When you search, you may get events for multiple users as well? How much data are we dealing with here?
Yes, the base data set has results from multiple users, but I am not sure it matters.
Getting more details on what I am actually trying to do. I am planning to build a visualization (likely a timeline) that splits by user across the entire data set. Condensing all of the activity from one user onto a single line, and a new line for each additional user. This part is done, I don't need the SessionID assigned to the "interesting events" when I mash it all onto one line. The issue is when I want to drill down into a single user, and I want to "expand" their data set. Then I would likely pass the user token to the new panel, another timeline visualization split by SessionID. This is where SessionID becomes important as I need the interesting event to get "placed" on the appropriate row.
As for the amount of data, I dont think we are dealing with so much data that it is a problem.

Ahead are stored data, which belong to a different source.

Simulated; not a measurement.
{"formula": "Sr4AlMoO8", "space_group": "Cmmm", "property": "band gap and magnetic moments under pressure", "method": {"name": "r²SCAN+U (U = 2.7 eV on Mo), from cells of slightly less and more volume with the shape and atoms relaxed, at 0 K", "program": "dft", "known_error": "In our tests of r²SCAN on nine mostly stiff crystals without moments, the gap's dE/d ln V was on average 1.0 eV from the measured one and its dE/dP 7 meV per GPa, though a soft crystal's error per GPa can be many times that, and those tests say nothing of a magnet's slopes."}, "notes": ["The remaining notes are on the crystal's structure and ground state.", "The gap in r²SCAN+U may be too narrow, but a U on Mo or W can also open a gap in a crystal that is really a metal.", "r²SCAN+U can choose the wrong magnetic order, or give one to a crystal that really has none.", "A U can give moments to a compound with one d electron that really has none, as it does the metal SrVO₃, and VO₂, whose ions really pair."], "caution": "Some of these results are doubtful; see the notes after them.", "values": {"gap_slope_with_pressure_meV_per_GPa": -0.3, "gap_slope_with_log_volume_eV": 0.05, "least_direct_gap_slope_with_log_volume_eV": 0.06, "log_moment_slope_with_log_volume": 0.17, "hydrostatic_bulk_modulus_GPa": 138}, "structure": {"cell": {"a": 5.4, "b": 12.677, "c": 5.459}, "sites": [["Sr", "4i", 0, 0.3502, 0], ["Sr", "4j", 0, 0.1453, 0.5], ["Al", "2a", 0, 0, 0], ["Mo", "2c", 0.5, 0, 0.5], ["O", "4i", 0, 0.1545, 0], ["O", "4j", 0, 0.3396, 0.5], ["O", "8o", 0.25, 0, 0.2459]], "relaxed_in": "r²SCAN+U (U = 2.7 eV on Mo)", "starting_structure": "a guess, made by putting other elements into another crystal's structure, and relaxing or resizing it with learned potentials"}, "ground_state": {"method": "r²SCAN+U", "program": "dft", "energy_above_hull_meV_per_atom": 0, "band_gap_eV": 1.06, "magnetic_order": "antiferromagnetic"}, "notes_on_the_results": {"notes": ["With 2% less and more volume (steps of 0.02 in ln V), and the shape and atoms relaxed, in the same magnetic order, the pressure changes by +2.90 and −2.63 GPa, which is a bulk modulus of 138 GPa. Each 1% of volume changes a by 0.34%, b by 0.32% and c by 0.34%.", "The r²SCAN+U gap changes by −1 meV when squeezed and by 0 meV when stretched, so dE/d ln V is 0.05 eV and dE/dP is −0.3 meV per GPa.", "The gap stays direct, so the least direct gap has nearly the same slope.", "The integral of the spin density's size, which is 0.08 μB per atom, changes by −0.33% when squeezed and by +0.33% when stretched, so d ln m/d ln V is 0.17.", "Its elastic constants didn't settle whether the structure is mechanically stable, and these results are for it with its symmetry kept.", "A slope of under 1 eV in the volume is within the method's error, so even its sign is unsure."]}, "run_times": {"this_property": ["r²SCAN+U relaxation in a fixed cell, 6 runs (28 atoms, 135 k-points, spin-polarised): from 22 s (2 steps) to 53 s (4 steps) on 16 vCPUs (AMD EPYC), summing to 4.0 min.", "r²SCAN+U single point with band energies, 3 runs (28 atoms, 135 k-points, bands at 40 k-points, spin-polarised): 28 to 42 s each on 16 vCPUs (AMD EPYC), summing to 99 s.", "Together these used 91 vCPU-minutes."]}}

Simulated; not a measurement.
{"formula": "Hf2FeP", "space_group": "P2_1/m", "property": "magnetic moments under pressure", "method": {"name": "r²SCAN, from cells of slightly less and more volume with the shape and atoms relaxed, at 0 K", "program": "dft", "known_error": "In our tests of r²SCAN on three strongly magnetic metals, the net moment's fall with pressure was within 12% of the measured one in two of them, but three times too small in YFe₂, and in 29 crystals whose d ln m/d ln V was 1 or more, another meta-GGA found no magnetic order in half, and typically differed by a factor of two in the rest."}, "notes": ["The values leave out spin–orbit coupling.", "The remaining notes are on the crystal's structure and ground state.", "r²SCAN puts the magnetic metals Cr, Fe and Co too low in energy beside many of their compounds, so one that has been made can seem unstable, most of all where that element is among its competing phases.", "r²SCAN can give a metal moments that are too large, or that the real one lacks, and can choose the wrong order."], "values": {"log_moment_slope_with_log_volume": 1.9, "hydrostatic_bulk_modulus_GPa": 155}, "structure": {"cell": {"a": 5.243, "b": 3.512, "c": 7.559, "beta": 108.7}, "sites": [["Hf", "2e", 0.2107, 0.25, 0.425], ["Hf", "2e", 0.7214, 0.25, 0.9316], ["Fe", "2e", 0.1291, 0.25, 0.7838], ["P", "2e", 0.6323, 0.25, 0.2874]], "relaxed_in": "r²SCAN", "starting_structure": "a calculated one from the Alexandria database"}, "ground_state": {"method": "r²SCAN", "program": "dft", "energy_above_hull_meV_per_atom": 112, "magnetic_order": "antiferromagnetic"}, "notes_on_the_results": {"notes": ["With 2% less and more volume (steps of 0.02 in ln V), and the shape and atoms relaxed, in the same magnetic order, the pressure changes by +3.22 and −2.97 GPa, which is a bulk modulus of 155 GPa. Each 1% of volume changes a by 0.32%, b by 0.31% and c by 0.35%, and the angles too.", "The integral of the spin density's size, which is 0.62 μB per atom, changes by −3.84% when squeezed and by +3.75% when stretched, so d ln m/d ln V is 1.90."]}, "run_times": {"this_property": ["r²SCAN relaxation in a fixed cell, 7 runs (8 atoms, 672 k-points, spin-polarised): from 95 s (2 steps) to 3.2 min (4 steps) on 16 vCPUs (Intel Xeon), summing to 17 min."]}}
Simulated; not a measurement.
{"formula": "TiPd", "space_group": "Pmma", "property": "relaxed structure and ground state", "method": {"name": "BEEF-vdW", "program": "VASP 6.6.1", "in_general": "The crystal is relaxed with density functional theory in VASP, a plane-wave PAW code, using BEEF-vdW, a nonlocal van der Waals functional that was trained on molecules, solids and surfaces, with spin. DFT starts from a learned potential's guess (PET-MAD or PET-OMat) where that lies near the starting structure, and from the starting structure too where the guess goes far. A few collinear magnetic orders are tried wherever a moment survives, and the relaxation keeps the starting symmetry unless such an order lowers it. All this is at 0 K, for perfectly ordered crystals, without zero-point energy, spin–orbit coupling or a Hubbard U. VASP gives the energies, forces and stresses, and our own optimiser moves the atoms and the cell, with the stress corrected for the finite cutoff."}, "structure": {"cell": {"a": 4.612, "b": 2.815, "c": 4.91}, "sites": [["Ti", "2e", 0.25, 0, 0.2022], ["Pd", "2f", 0.25, 0.5, 0.6895]], "relaxed_in": "BEEF-vdW", "starting_structure": "a calculated one from the Materials Project", "before_relaxation": {"space_group": "Pmma", "cell": {"a": 4.57, "b": 2.775, "c": 4.876}, "sites": [["Ti", "2e", 0.25, 0, 0.2025], ["Pd", "2f", 0.25, 0.5, 0.6866]]}}, "values": {"volume_Å3_per_atom": 15.94, "density_g_per_cm3": 8.04, "formation_energy_eV_per_atom": -0.487, "band_gap_eV": 0.0, "magnetic_order": "none"}, "notes_on_the_results": {"notes": ["Relaxed TiPd: space group Pmma, 4 atoms in the primitive cell, 15.94 Å³ per atom, 8.04 g/cm³", "Neighbours: Ti has 8 Pd (4 at 2.75, 2 at 2.78 and 2 at 2.88 Å) and 4 Ti (2 at 2.82 and 2 at 3.04 Å) [anticuboctahedron]. Pd has 8 Ti (4 at 2.75, 2 at 2.78 and 2 at 2.88 Å) and 4 Pd (2 at 2.82 and 2 at 2.96 Å) [anticuboctahedron].", "Formation energy: −0.487 eV per atom, from hcp Ti (space group P6_3/mmc) and fcc Pd (space group Fm-3m, ferromagnetic in BEEF-vdW, unlike the real metal).", "Magnetism: no moments. No lower state came from starting with parallel or opposed spins. The first, coarse run had moments, which died in the relaxation.", "Band gap (BEEF-vdW): none, so it is a metal. The density of states at the Fermi level, averaged over about 0.1 eV, is 1.24 per eV per atom."]}, "run_times": {"this_calculation": ["VASP, BEEF-vdW single point, 9 runs (light settings): from 31 s (4 atoms, 72 k-points, spin-polarised) to 3.4 min (8 atoms, 192 k-points, spin-polarised) on 16 vCPUs, summing to 11 min.", "The learned potential PET-OMat, finite-difference Hessian to precondition DFT's relaxation, 3 runs (4 atoms): 8 to 11 s each on 4 vCPUs, summing to 28 s.", "VASP, BEEF-vdW relaxation, 3 runs (4 atoms, 3 steps): from 3.1 min (320 k-points, spin-polarised) to 6.8 min (1,664 k-points) on 16 vCPUs, summing to 14 min.", "VASP, BEEF-vdW single point with band energies (4 atoms, 672 k-points, bands at 307 k-points): 77 s on 16 vCPUs (Intel Xeon).", "Together these used 7.1 vCPU-hours."]}}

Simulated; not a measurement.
{"formula": "RhPd5", "space_group": "P4/mmm", "property": "plasma frequency and Fermi velocity", "method": {"name": "r²SCAN", "program": "The DFT code and BoltzTraP2 26.3.1", "known_error": "In our tests on 28 metals, its plasma frequencies missed the measured ones by 13% in the median and were mostly too high, most of all in the magnets Fe and FeSn, at 1.7 and 2.6 times the measured."}, "notes": ["BoltzTraP2 interpolated the bands from 1377 irreducible k-points. The sums over the Fermi surface are at 300 K, without spin–orbit coupling. The plasma frequency is Drude's, unscreened. All electrons are taken to have one mean free path λ, which isn't calculated. Correlations that make electrons heavier are left out.", "These are the figures of the magnetic order that is given, and can change much with that order.", "The remaining notes are on the crystal's structure and ground state.", "r²SCAN can give a metal moments that are too large, or that the real one lacks, and can choose the wrong order."], "caution": "The crystal's structure or ground state is in some doubt; see the notes after the results.", "values": {"plasma_frequency_eV": 6.3, "rms_fermi_velocity_1e5_m_per_s": 4.53, "resistivity_times_mean_free_path_1e-16_ohm_m2": 7.03, "lowest_plasma_frequency_eV": 5.87, "highest_plasma_frequency_eV": 6.5, "resistivity_times_mean_free_path_along_best_axis_1e-16_ohm_m2": 6.36, "resistivity_times_mean_free_path_along_worst_axis_1e-16_ohm_m2": 8.9, "spin_polarisation_of_current_percent": 12}, "structure": {"cell": {"a": 2.745, "c": 11.82}, "sites": [["Rh", "1a", 0, 0, 0], ["Pd", "1d", 0.5, 0.5, 0.5], ["Pd", "2g", 0, 0, 0.3323], ["Pd", "2h", 0.5, 0.5, 0.1628]], "relaxed_in": "r²SCAN", "starting_structure": "a calculated one from the Alexandria database"}, "ground_state": {"method": "r²SCAN", "program": "dft", "energy_above_hull_meV_per_atom": 23, "magnetic_order": "ferromagnetic"}, "notes_on_the_results": {"notes": ["The plasma frequency is 6.50 eV in the ab plane and 5.87 along c, with a root mean square of 6.30.", "The resistivity times λ is 6.36 × 10⁻¹⁶ Ω m² in the ab plane and 8.90 along c, with a harmonic mean of 7.03.", "The mean plasma frequency is 4.72 eV for the majority spin and 4.17 eV for the minority spin, which add in squares. In these sums the two spins have 0.20 and 0.90 states per eV and atom, with root-mean-square velocities of 7.96 and 3.32 × 10⁵ m/s. With one relaxation time, the current's spin polarisation is 12%, in favour of the majority spin.", "The remaining notes are on the crystal's structure and ground state.", "The ground state leaves out spin–orbit coupling, which is strong on Rh, and can change or remove the moments, and with them the order and any gap."]}, "run_times": {"this_property": ["r²SCAN single point with band energies, 9 runs (6 atoms, 1,296 k-points, spin-polarised): from 14 s (bands at 98 k-points) to 22 s (bands at 546 k-points) on 16 vCPUs (AMD EPYC), summing to 2.9 min.", "BoltzTraP2, band interpolation and Boltzmann transport, 4 runs (6 atoms, 29 bands): from 59 s (546 irreducible k-points) to 2.0 min (1,377 irreducible k-points) on 4 vCPUs (AMD EPYC), summing to 5.4 min.", "Together these used 68 vCPU-minutes."]}}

I checked for today, and I only have ~1000 total events across all users and all three event types thus far, and I only foresee this search running latest=@d, not looking to go back weeks or months. I guess this is all relative to the power of my search tier... which is not under powered. Also, in the end I plan to be running this against an accelerated datamodel, while that doesn't always forgive terribly inefficient searches, it can help.